TASK BRIEF
Could you retype the whole listing, word for word?

─── AVAILABLE DATA ───

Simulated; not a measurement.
{"formula": "Sr2MgZn2Sn2(PO4)4", "space_group": "P1", "property": "Bader charges", "method": {"name": "r²SCAN, with Bader's analysis of the density", "program": "our DFT code", "known_error": "In our tests on over 100 crystals, our DFT code's and VASP's mean charges of an element differed by 0.01 e in the median, and by about 0.3 e at most, in perchlorates, where our DFT code's match a calculation with all the electrons."}, "notes": ["Sites are numbered by element in the order of the structure's list, and are given only where an element's atoms differ by 0.05 e or more.", "A Bader charge is not an oxidation state: in a salt it's usually smaller, and in an alloy it also counts how the atoms share the space.", "Our own script averages the atoms' charges, and gives any maximum of the density on a bond between two like atoms of a non-metal or metalloid to those atoms.", "The values leave out spin–orbit coupling.", "The remaining notes are on the crystal's structure and ground state.", "The gap of an oxide of Zn, Cd, In or tetravalent Sn in r²SCAN is often half the real one."], "caution": "The crystal's structure or ground state is in some doubt; see the notes after the results.", "values": {"mean_charges_e": {"Sr": 1.7, "Mg": 1.77, "Zn": 0.77, "Sn": 1.42, "P": 3.87, "O": -1.56}, "charges_of_unlike_sites_e": {"O1": -1.58, "O2": -1.62, "O3": -1.55, "O4": -1.62, "O5": -1.58, "O6": -1.5, "O7": -1.52, "O8": -1.56, "O9": -1.53, "O10": -1.56, "O11": -1.63, "O12": -1.62, "O13": -1.52, "O14": -1.54, "O15": -1.51, "O16": -1.62}, "mean_basin_volumes_Å3": {"Sr": 17.7, "Mg": 5.2, "Zn": 16.1, "Sn": 22.3, "P": 2.8, "O": 16.3}}, "structure": {"cell": {"a": 5.696, "b": 8.108, "c": 9.25, "alpha": 69.43, "beta": 78.15, "gamma": 85.81}, "sites": [["Sr", "1a", 0, 0, 0], ["Sr", "1a", 0.3197, 0.5628, 0.9475], ["Mg", "1a", 0.9558, 0.402, 0.7855], ["Zn", "1a", 0.1336, 0.0841, 0.3913], ["Zn", "1a", 0.3139, 0.345, 0.3825], ["Sn", "1a", 0.5665, 0.9508, 0.5087], ["Sn", "1a", 0.744, 0.5913, 0.3992], ["P", "1a", 0.3892, 0.7991, 0.2102], ["P", "1a", 0.5114, 0.2156, 0.7093], ["P", "1a", 0.7943, 0.3374, 0.1758], ["P", "1a", 0.9449, 0.7451, 0.7259], ["O", "1a", -0.0129, 0.8095, 0.8532], ["O", "1a", 0.1551, 0.6214, 0.6964], ["O", "1a", 0.205, 0.9288, 0.2566], ["O", "1a", 0.2669, 0.2569, 0.7964], ["O", "1a", 0.3312, 0.7838, 0.0625], ["O", "1a", 0.3801, 0.6111, 0.3432], ["O", "1a", 0.5039, 0.0261, 0.71], ["O", "1a", 0.5332, 0.3782, 0.1606], ["O", "1a", 0.5533, 0.3377, 0.5326], ["O", "1a", 0.6497, 0.8548, 0.1922], ["O", "1a", 0.7176, 0.2399, 0.7842], ["O", "1a", 0.7208, 0.6262, 0.7734], ["O", "1a", 0.81, 0.1569, 0.3103], ["O", "1a", 0.9013, 0.4839, 0.2149], ["O", "1a", 0.923, 0.8998, 0.5704], ["O", "1a", 0.9499, 0.3269, 0.0223]], "relaxed_in": "r²SCAN", "starting_structure": "a calculated one from the Materials Project"}, "ground_state": {"method": "r²SCAN", "program": "our DFT code", "energy_above_hull_meV_per_atom": 106, "magnetic_order": "none"}, "notes_on_the_results": {"notes": ["The remaining notes are on the crystal's structure and ground state.", "Learned potentials relaxed some other structures of this formula and put them higher, and DFT didn't calculate them, so one may still be lower."]}, "run_times": {"this_property": ["Our DFT code, r²SCAN single point with Bader charges (27 atoms, 112 k-points): 41 s on 16 vCPUs (AMD EPYC)."]}}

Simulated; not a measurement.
{"series": "Core-level shifts of C in bulk 2H-WS₂", "what_changes": "its site, its partner and the charge", "about": "These values are gathered from the members' own records, and the series may have further members that aren't given here. A pair of members is compared in the methods that have both. The methods disagree on it if two put it in opposite orders, each by more than any stated margin, and it's otherwise too close to tell if one is within that margin. Signs are counted likewise. A percentage is null where the mean size is within the margin. Agreement between methods doesn't show that they're right.", "quantities": [{"quantity": "its C 1s shift, against the line of C_S(-2) in the same crystal, in eV", "methods_and_checks": ["Each is a ΔSCF shift in VASP, with a whole core hole, on r²SCAN's structure in a cell of 120 sites, and is positive for a higher binding energy. A small v is a vacancy. This method missed its lab check: r²SCAN's shifts of hosts' atoms were a mean 56% off those measured for the same bonds at surfaces, at interfaces and in films, mostly too large at charged defects and too small at neutral ones, and its shifts of guests were 89% off. That of Si–H in silicon had the wrong sign, and no metal's line was checked."], "members": [{"member": "C_S–C_S(-2)", "note": "The C has 1 C at 1.74 Å and 3 W at 2.03 Å.", "r²SCAN": 0.87, "HSE06": 0.87, "PBEsol": 0.79}, {"member": "C_S–H_i(-1)", "note": "The C has 1 H at 1.09 Å and 3 W at 2.11 Å.", "r²SCAN": 1.18, "HSE06": 1.22, "PBEsol": 1.05}, {"member": "C_S–N_S(-1)", "note": "The C has 1 N at 1.68 Å and 3 W at 2.03 Å.", "r²SCAN": 2.16, "HSE06": 2.22, "PBEsol": 2.04}, {"member": "C_S–v_S(0)", "note": "The C has 3 W at 1.97 Å.", "r²SCAN": 2.08, "HSE06": 2.2, "PBEsol": 1.92}, {"member": "C_S–v_W(-2)", "note": "The C has 2 S at 1.79 Å and 2 W at 2.13 to 2.25 Å.", "r²SCAN": 2.44, "HSE06": 2.51, "PBEsol": 2.3}, {"member": "C_S–v_W(0)", "note": "The C has 3 S at 1.79 to 1.81 Å and 2 W at 2.21 to 2.62 Å.", "r²SCAN": 5.04, "HSE06": 5.17, "PBEsol": 4.77}], "agreement": {"margin": 0.1, "all methods": {"on_each_member's_sign": {"agree": 6, "disagree": 0}, "on_each_pair's_order": {"agree": 14, "disagree": 0, "too_close_to_tell": 1}}, "HSE06 against r²SCAN": {"on_each_member's_sign": {"agree": 6, "disagree": 0}, "on_each_pair's_order": {"agree": 14, "disagree": 0, "too_close_to_tell": 1}, "mean_difference": 0.07, "mean_absolute_difference_as_percent_of_the_mean_size": 3.1, "mean_absolute_difference_in_changes_between_members_as_percent_of_their_mean_size": 3.6}, "PBEsol against r²SCAN": {"on_each_member's_sign": {"agree": 6, "disagree": 0}, "on_each_pair's_order": {"agree": 14, "disagree": 0, "too_close_to_tell": 1}, "mean_difference": -0.15, "mean_absolute_difference_as_percent_of_the_mean_size": 6.5, "mean_absolute_difference_in_changes_between_members_as_percent_of_their_mean_size": 4.4}}}]}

───

RESPONSE BELOW
Simulated; not a measurement.
{"formula": "Sr2MgZn2Sn2(PO4)4", "space_group": "P1", "property": "Bader charges", "method": {"name": "r²SCAN, with Bader's analysis of the density", "program": "our DFT code", "known_error": "In our tests on over 100 crystals, our DFT code's and VASP's mean charges of an element differed by 0.01 e in the median, and by about 0.3 e at most, in perchlorates, where our DFT code's match a calculation with all the electrons."}, "notes": ["Sites are numbered by element in the order of the structure's list, and are given only where an element's atoms differ by 0.05 e or more.", "A Bader charge is not an oxidation state: in a salt it's usually smaller, and in an alloy it also counts how the atoms share the space.", "Our own script averages the atoms' charges, and gives any maximum of the density on a bond between two like atoms of a non-metal or metalloid to those atoms.", "The values leave out spin–orbit coupling.", "The remaining notes are on the crystal's structure and ground state.", "The gap of an oxide of Zn, Cd, In or tetravalent Sn in r²SCAN is often half the real one."], "caution": "The crystal's structure or ground state is in some doubt; see the notes after the results.", "values": {"mean_charges_e": {"Sr": 1.7, "Mg": 1.77, "Zn": 0.77, "Sn": 1.42, "P": 3.87, "O": -1.56}, "charges_of_unlike_sites_e": {"O1": -1.58, "O2": -1.62, "O3": -1.55, "O4": -1.62, "O5": -1.58, "O6": -1.5, "O7": -1.52, "O8": -1.56, "O9": -1.53, "O10": -1.56, "O11": -1.63, "O12": -1.62, "O13": -1.52, "O14": -1.54, "O15": -1.51, "O16": -1.62}, "mean_basin_volumes_Å3": {"Sr": 17.7, "Mg": 5.2, "Zn": 16.1, "Sn": 22.3, "P": 2.8, "O": 16.3}}, "structure": {"cell": {"a": 5.696, "b": 8.108, "c": 9.25, "alpha": 69.43, "beta": 78.15, "gamma": 85.81}, "sites": [["Sr", "1a", 0, 0, 0], ["Sr", "1a", 0.3197, 0.5628, 0.9475], ["Mg", "1a", 0.9558, 0.402, 0.7855], ["Zn", "1a", 0.1336, 0.0841, 0.3913], ["Zn", "1a", 0.3139, 0.345, 0.3825], ["Sn", "1a", 0.5665, 0.9508, 0.5087], ["Sn", "1a", 0.744, 0.5913, 0.3992], ["P", "1a", 0.3892, 0.7991, 0.2102], ["P", "1a", 0.5114, 0.2156, 0.7093], ["P", "1a", 0.7943, 0.3374, 0.1758], ["P", "1a", 0.9449, 0.7451, 0.7259], ["O", "1a", -0.0129, 0.8095, 0.8532], ["O", "1a", 0.1551, 0.6214, 0.6964], ["O", "1a", 0.205, 0.9288, 0.2566], ["O", "1a", 0.2669, 0.2569, 0.7964], ["O", "1a", 0.3312, 0.7838, 0.0625], ["O", "1a", 0.3801, 0.6111, 0.3432], ["O", "1a", 0.5039, 0.0261, 0.71], ["O", "1a", 0.5332, 0.3782, 0.1606], ["O", "1a", 0.5533, 0.3377, 0.5326], ["O", "1a", 0.6497, 0.8548, 0.1922], ["O", "1a", 0.7176, 0.2399, 0.7842], ["O", "1a", 0.7208, 0.6262, 0.7734], ["O", "1a", 0.81, 0.1569, 0.3103], ["O", "1a", 0.9013, 0.4839, 0.2149], ["O", "1a", 0.923, 0.8998, 0.5704], ["O", "1a", 0.9499, 0.3269, 0.0223]], "relaxed_in": "r²SCAN", "starting_structure": "a calculated one from the Materials Project"}, "ground_state": {"method": "r²SCAN", "program": "our DFT code", "energy_above_hull_meV_per_atom": 106, "magnetic_order": "none"}, "notes_on_the_results": {"notes": ["The remaining notes are on the crystal's structure and ground state.", "Learned potentials relaxed some other structures of this formula and put them higher, and DFT didn't calculate them, so one may still be lower."]}, "run_times": {"this_property": ["Our DFT code, r²SCAN single point with Bader charges (27 atoms, 112 k-points): 41 s on 16 vCPUs (AMD EPYC)."]}}

Simulated; not a measurement.
{"series": "Core-level shifts of C in bulk 2H-WS₂", "what_changes": "its site, its partner and the charge", "about": "These values are gathered from the members' own records, and the series may have further members that aren't given here. A pair of members is compared in the methods that have both. The methods disagree on it if two put it in opposite orders, each by more than any stated margin, and it's otherwise too close to tell if one is within that margin. Signs are counted likewise. A percentage is null where the mean size is within the margin. Agreement between methods doesn't show that they're right.", "quantities": [{"quantity": "its C 1s shift, against the line of C_S(-2) in the same crystal, in eV", "methods_and_checks": ["Each is a ΔSCF shift in VASP, with a whole core hole, on r²SCAN's structure in a cell of 120 sites, and is positive for a higher binding energy. A small v is a vacancy. This method missed its lab check: r²SCAN's shifts of hosts' atoms were a mean 56% off those measured for the same bonds at surfaces, at interfaces and in films, mostly too large at charged defects and too small at neutral ones, and its shifts of guests were 89% off. That of Si–H in silicon had the wrong sign, and no metal's line was checked."], "members": [{"member": "C_S–C_S(-2)", "note": "The C has 1 C at 1.74 Å and 3 W at 2.03 Å.", "r²SCAN": 0.87, "HSE06": 0.87, "PBEsol": 0.79}, {"member": "C_S–H_i(-1)", "note": "The C has 1 H at 1.09 Å and 3 W at 2.11 Å.", "r²SCAN": 1.18, "HSE06": 1.22, "PBEsol": 1.05}, {"member": "C_S–N_S(-1)", "note": "The C has 1 N at 1.68 Å and 3 W at 2.03 Å.", "r²SCAN": 2.16, "HSE06": 2.22, "PBEsol": 2.04}, {"member": "C_S–v_S(0)", "note": "The C has 3 W at 1.97 Å.", "r²SCAN": 2.08, "HSE06": 2.2, "PBEsol": 1.92}, {"member": "C_S–v_W(-2)", "note": "The C has 2 S at 1.79 Å and 2 W at 2.13 to 2.25 Å.", "r²SCAN": 2.44, "HSE06": 2.51, "PBEsol": 2.3}, {"member": "C_S–v_W(0)", "note": "The C has 3 S at 1.79 to 1.81 Å and 2 W at 2.21 to 2.62 Å.", "r²SCAN": 5.04, "HSE06": 5.17, "PBEsol": 4.77}], "agreement": {"margin": 0.1, "all methods": {"on_each_member's_sign": {"agree": 6, "disagree": 0}, "on_each_pair's_order": {"agree": 14, "disagree": 0, "too_close_to_tell": 1}}, "HSE06 against r²SCAN": {"on_each_member's_sign": {"agree": 6, "disagree": 0}, "on_each_pair's_order": {"agree": 14, "disagree": 0, "too_close_to_tell": 1}, "mean_difference": 0.07, "mean_absolute_difference_as_percent_of_the_mean_size": 3.1, "mean_absolute_difference_in_changes_between_members_as_percent_of_their_mean_size": 3.6}, "PBEsol against r²SCAN": {"on_each_member's_sign": {"agree": 6, "disagree": 0}, "on_each_pair's_order": {"agree": 14, "disagree": 0, "too_close_to_tell": 1}, "mean_difference": -0.15, "mean_absolute_difference_as_percent_of_the_mean_size": 6.5, "mean_absolute_difference_in_changes_between_members_as_percent_of_their_mean_size": 4.4}}}]}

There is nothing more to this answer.